Work required: The data are to be restated in full, exactly as presented.

Exercise data:
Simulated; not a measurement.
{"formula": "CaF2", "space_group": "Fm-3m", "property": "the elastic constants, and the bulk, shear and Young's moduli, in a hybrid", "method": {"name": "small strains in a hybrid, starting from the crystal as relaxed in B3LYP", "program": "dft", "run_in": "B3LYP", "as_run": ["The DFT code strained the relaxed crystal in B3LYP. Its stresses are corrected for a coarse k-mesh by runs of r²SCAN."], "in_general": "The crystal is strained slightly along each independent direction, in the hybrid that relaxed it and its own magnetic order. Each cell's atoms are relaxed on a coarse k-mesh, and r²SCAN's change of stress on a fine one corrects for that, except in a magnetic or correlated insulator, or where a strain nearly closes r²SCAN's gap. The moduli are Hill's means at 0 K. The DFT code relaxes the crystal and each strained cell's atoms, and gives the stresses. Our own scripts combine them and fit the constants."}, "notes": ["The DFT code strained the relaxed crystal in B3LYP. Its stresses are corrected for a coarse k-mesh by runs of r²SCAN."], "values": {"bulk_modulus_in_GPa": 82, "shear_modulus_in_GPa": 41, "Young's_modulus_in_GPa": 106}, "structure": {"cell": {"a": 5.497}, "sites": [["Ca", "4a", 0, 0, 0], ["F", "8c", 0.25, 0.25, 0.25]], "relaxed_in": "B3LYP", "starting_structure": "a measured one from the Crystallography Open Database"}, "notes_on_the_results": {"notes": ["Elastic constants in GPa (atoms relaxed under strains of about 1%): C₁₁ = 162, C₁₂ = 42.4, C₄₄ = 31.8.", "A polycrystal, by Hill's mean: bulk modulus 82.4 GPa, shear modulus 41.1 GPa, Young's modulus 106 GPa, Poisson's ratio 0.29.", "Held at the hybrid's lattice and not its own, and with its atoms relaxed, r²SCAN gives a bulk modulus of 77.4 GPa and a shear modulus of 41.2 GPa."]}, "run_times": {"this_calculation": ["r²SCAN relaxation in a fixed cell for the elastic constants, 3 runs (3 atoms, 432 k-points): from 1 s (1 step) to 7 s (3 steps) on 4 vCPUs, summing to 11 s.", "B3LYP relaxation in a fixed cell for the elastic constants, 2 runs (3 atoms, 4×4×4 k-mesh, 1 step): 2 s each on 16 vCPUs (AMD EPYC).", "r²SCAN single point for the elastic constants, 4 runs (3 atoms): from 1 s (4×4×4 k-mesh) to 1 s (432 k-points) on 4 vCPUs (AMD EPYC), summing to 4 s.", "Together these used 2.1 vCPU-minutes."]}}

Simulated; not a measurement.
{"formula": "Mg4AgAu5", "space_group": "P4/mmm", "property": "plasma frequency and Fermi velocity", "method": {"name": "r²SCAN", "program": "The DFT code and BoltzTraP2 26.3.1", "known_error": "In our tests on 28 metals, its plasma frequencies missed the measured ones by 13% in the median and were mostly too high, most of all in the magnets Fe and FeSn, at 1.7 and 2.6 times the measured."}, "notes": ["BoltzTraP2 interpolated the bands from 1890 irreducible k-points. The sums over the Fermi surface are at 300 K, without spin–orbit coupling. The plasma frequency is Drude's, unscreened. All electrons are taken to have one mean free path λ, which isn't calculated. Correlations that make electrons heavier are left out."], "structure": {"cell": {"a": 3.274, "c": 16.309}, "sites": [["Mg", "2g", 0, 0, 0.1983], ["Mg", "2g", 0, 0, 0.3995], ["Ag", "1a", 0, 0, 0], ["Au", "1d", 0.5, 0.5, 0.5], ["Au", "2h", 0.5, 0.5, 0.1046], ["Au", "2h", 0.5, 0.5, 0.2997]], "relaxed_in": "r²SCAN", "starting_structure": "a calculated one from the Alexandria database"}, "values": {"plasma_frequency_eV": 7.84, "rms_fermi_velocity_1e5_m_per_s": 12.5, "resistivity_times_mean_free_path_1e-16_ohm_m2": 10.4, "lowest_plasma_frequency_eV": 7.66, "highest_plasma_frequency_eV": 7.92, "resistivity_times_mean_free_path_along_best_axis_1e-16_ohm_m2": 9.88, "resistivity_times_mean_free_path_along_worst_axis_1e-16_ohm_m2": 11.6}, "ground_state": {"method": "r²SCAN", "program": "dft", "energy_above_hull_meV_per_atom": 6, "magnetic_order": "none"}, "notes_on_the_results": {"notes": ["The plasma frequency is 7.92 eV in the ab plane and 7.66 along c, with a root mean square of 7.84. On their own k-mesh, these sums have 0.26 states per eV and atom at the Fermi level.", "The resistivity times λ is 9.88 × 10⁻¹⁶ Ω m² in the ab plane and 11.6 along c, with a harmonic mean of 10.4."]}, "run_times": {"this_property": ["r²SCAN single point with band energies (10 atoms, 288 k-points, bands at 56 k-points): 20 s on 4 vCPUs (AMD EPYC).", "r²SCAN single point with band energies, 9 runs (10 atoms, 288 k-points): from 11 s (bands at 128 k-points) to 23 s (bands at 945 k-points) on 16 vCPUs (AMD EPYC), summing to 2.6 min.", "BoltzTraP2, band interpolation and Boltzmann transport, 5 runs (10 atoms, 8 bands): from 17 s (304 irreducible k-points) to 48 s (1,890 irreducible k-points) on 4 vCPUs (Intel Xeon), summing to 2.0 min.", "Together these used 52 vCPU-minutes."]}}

Answer:
Simulated; not a measurement.
{"formula": "CaF2", "space_group": "Fm-3m", "property": "the elastic constants, and the bulk, shear and Young's moduli, in a hybrid", "method": {"name": "small strains in a hybrid, starting from the crystal as relaxed in B3LYP", "program": "dft", "run_in": "B3LYP", "as_run": ["The DFT code strained the relaxed crystal in B3LYP. Its stresses are corrected for a coarse k-mesh by runs of r²SCAN."], "in_general": "The crystal is strained slightly along each independent direction, in the hybrid that relaxed it and its own magnetic order. Each cell's atoms are relaxed on a coarse k-mesh, and r²SCAN's change of stress on a fine one corrects for that, except in a magnetic or correlated insulator, or where a strain nearly closes r²SCAN's gap. The moduli are Hill's means at 0 K. The DFT code relaxes the crystal and each strained cell's atoms, and gives the stresses. Our own scripts combine them and fit the constants."}, "notes": ["The DFT code strained the relaxed crystal in B3LYP. Its stresses are corrected for a coarse k-mesh by runs of r²SCAN."], "values": {"bulk_modulus_in_GPa": 82, "shear_modulus_in_GPa": 41, "Young's_modulus_in_GPa": 106}, "structure": {"cell": {"a": 5.497}, "sites": [["Ca", "4a", 0, 0, 0], ["F", "8c", 0.25, 0.25, 0.25]], "relaxed_in": "B3LYP", "starting_structure": "a measured one from the Crystallography Open Database"}, "notes_on_the_results": {"notes": ["Elastic constants in GPa (atoms relaxed under strains of about 1%): C₁₁ = 162, C₁₂ = 42.4, C₄₄ = 31.8.", "A polycrystal, by Hill's mean: bulk modulus 82.4 GPa, shear modulus 41.1 GPa, Young's modulus 106 GPa, Poisson's ratio 0.29.", "Held at the hybrid's lattice and not its own, and with its atoms relaxed, r²SCAN gives a bulk modulus of 77.4 GPa and a shear modulus of 41.2 GPa."]}, "run_times": {"this_calculation": ["r²SCAN relaxation in a fixed cell for the elastic constants, 3 runs (3 atoms, 432 k-points): from 1 s (1 step) to 7 s (3 steps) on 4 vCPUs, summing to 11 s.", "B3LYP relaxation in a fixed cell for the elastic constants, 2 runs (3 atoms, 4×4×4 k-mesh, 1 step): 2 s each on 16 vCPUs (AMD EPYC).", "r²SCAN single point for the elastic constants, 4 runs (3 atoms): from 1 s (4×4×4 k-mesh) to 1 s (432 k-points) on 4 vCPUs (AMD EPYC), summing to 4 s.", "Together these used 2.1 vCPU-minutes."]}}

Simulated; not a measurement.
{"formula": "Mg4AgAu5", "space_group": "P4/mmm", "property": "plasma frequency and Fermi velocity", "method": {"name": "r²SCAN", "program": "The DFT code and BoltzTraP2 26.3.1", "known_error": "In our tests on 28 metals, its plasma frequencies missed the measured ones by 13% in the median and were mostly too high, most of all in the magnets Fe and FeSn, at 1.7 and 2.6 times the measured."}, "notes": ["BoltzTraP2 interpolated the bands from 1890 irreducible k-points. The sums over the Fermi surface are at 300 K, without spin–orbit coupling. The plasma frequency is Drude's, unscreened. All electrons are taken to have one mean free path λ, which isn't calculated. Correlations that make electrons heavier are left out."], "structure": {"cell": {"a": 3.274, "c": 16.309}, "sites": [["Mg", "2g", 0, 0, 0.1983], ["Mg", "2g", 0, 0, 0.3995], ["Ag", "1a", 0, 0, 0], ["Au", "1d", 0.5, 0.5, 0.5], ["Au", "2h", 0.5, 0.5, 0.1046], ["Au", "2h", 0.5, 0.5, 0.2997]], "relaxed_in": "r²SCAN", "starting_structure": "a calculated one from the Alexandria database"}, "values": {"plasma_frequency_eV": 7.84, "rms_fermi_velocity_1e5_m_per_s": 12.5, "resistivity_times_mean_free_path_1e-16_ohm_m2": 10.4, "lowest_plasma_frequency_eV": 7.66, "highest_plasma_frequency_eV": 7.92, "resistivity_times_mean_free_path_along_best_axis_1e-16_ohm_m2": 9.88, "resistivity_times_mean_free_path_along_worst_axis_1e-16_ohm_m2": 11.6}, "ground_state": {"method": "r²SCAN", "program": "dft", "energy_above_hull_meV_per_atom": 6, "magnetic_order": "none"}, "notes_on_the_results": {"notes": ["The plasma frequency is 7.92 eV in the ab plane and 7.66 along c, with a root mean square of 7.84. On their own k-mesh, these sums have 0.26 states per eV and atom at the Fermi level.", "The resistivity times λ is 9.88 × 10⁻¹⁶ Ω m² in the ab plane and 11.6 along c, with a harmonic mean of 10.4."]}, "run_times": {"this_property": ["r²SCAN single point with band energies (10 atoms, 288 k-points, bands at 56 k-points): 20 s on 4 vCPUs (AMD EPYC).", "r²SCAN single point with band energies, 9 runs (10 atoms, 288 k-points): from 11 s (bands at 128 k-points) to 23 s (bands at 945 k-points) on 16 vCPUs (AMD EPYC), summing to 2.6 min.", "BoltzTraP2, band interpolation and Boltzmann transport, 5 runs (10 atoms, 8 bands): from 17 s (304 irreducible k-points) to 48 s (1,890 irreducible k-points) on 4 vCPUs (Intel Xeon), summing to 2.0 min.", "Together these used 52 vCPU-minutes."]}}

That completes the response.